1) Capital Preservation
This appears to be one of the least productive investing methods. Accumulated capital is mostly invested in cash, cash deposit (fixed deposit) accounts, and US treasury bonds. The growth of capital is minimal, the risk of loss is low and there may be a cash flow from the interest and dividends paid by the aforementioned securities. The investor reaching the end time of his investment life where he needs to preserve the capital from future losses and requires a steady stream of income from his or her investment (when earned income ceases such as in retirement) may choose such a strategy.

2) Diversification
Appropriate distribution of one's assets in various securities help minimize the loss during great market fluctuations. Investing most of one's fortune in a small number of securities (such as a handful of single company stocks) may result in greater loss and/or missed gain over a few decades.

3) Asset Allocation
The investor may choose to divide asset allocation in various formulas. There is no one best way to allocate the percentages to various investment to minimize loss and improve gain. However, one of the methods is to use one's age and use that number to allocate capital to safer assets (cash, high-quality bonds etc.) As the investor's age increases, the amount of capital present in safer assets increases thus potentially reducing risk.

4) Emergency Fund
Before any investment is made for the goals of saving for the future, it is quite important to consider having at least six months of living expense stowed away in cash or easily accessible manner with minimal risk to this principle. This allows the investor to remain focused on making investments regularly (see next paragraph on Dollar Cost Averaging) and have funds available for unforeseen expenses. The amount of emergency fund varies greatly according to one's needs.

5) Dollar Cost Averaging
Investing small quantity of capital on regular basis over decades results in a fair chance of missing wide fluctuations of the market that often result in greater loss of principal investment amount (when the market is unusually high; the bull market when stocks/bonds are expensive to purchase) and potentially missed opportunities for making good investments when the market is low (when stocks/bonds are cheap to purchase).

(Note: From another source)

Relaxed structures from a DFT study of interstitial Si at the Si core of the Frank partial of vacancy type in SiC (P63mc)

They can include metastable forms and reference structures, such as a clean host or a free molecule. Learned potentials proposed many of the starting structures, and made any amorphous part.

The defect in the perfect supercell (C384Si385, charge +2), relaxed in r2SCAN:
769
Lattice="15.992 -20.1532 0 15.992 20.1532 0 0 0 12.3107" pbc="T T T"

6) Periodic Security Evaluation
It is prudent for the investor to evaluate his or her portfolio on regular basis (twice a year or once a year) to ensure he or she stays on the track to achieve goals defined at the time of starting the investment. A periodic adjustment may need to be made when investment goals change (such as child's education expense, marriage, nearing retirement).


As seen in the video, a smaller child is considered a riskier asset (such as volatile stocks, low-quality bonds) and elder child is considered a safer asset. The elder child ensures the younger one is holding the handrails correctly and he is further secured by her own hands (more investment in safer assets as the investor's timeline for investment shortens or retirement nears). The swing motion is kept gentle to allow for stability (through proper diversification and asset allocation). The elder kid is verbally instructing the younger kid to watch for a fall (periodic security evaluation).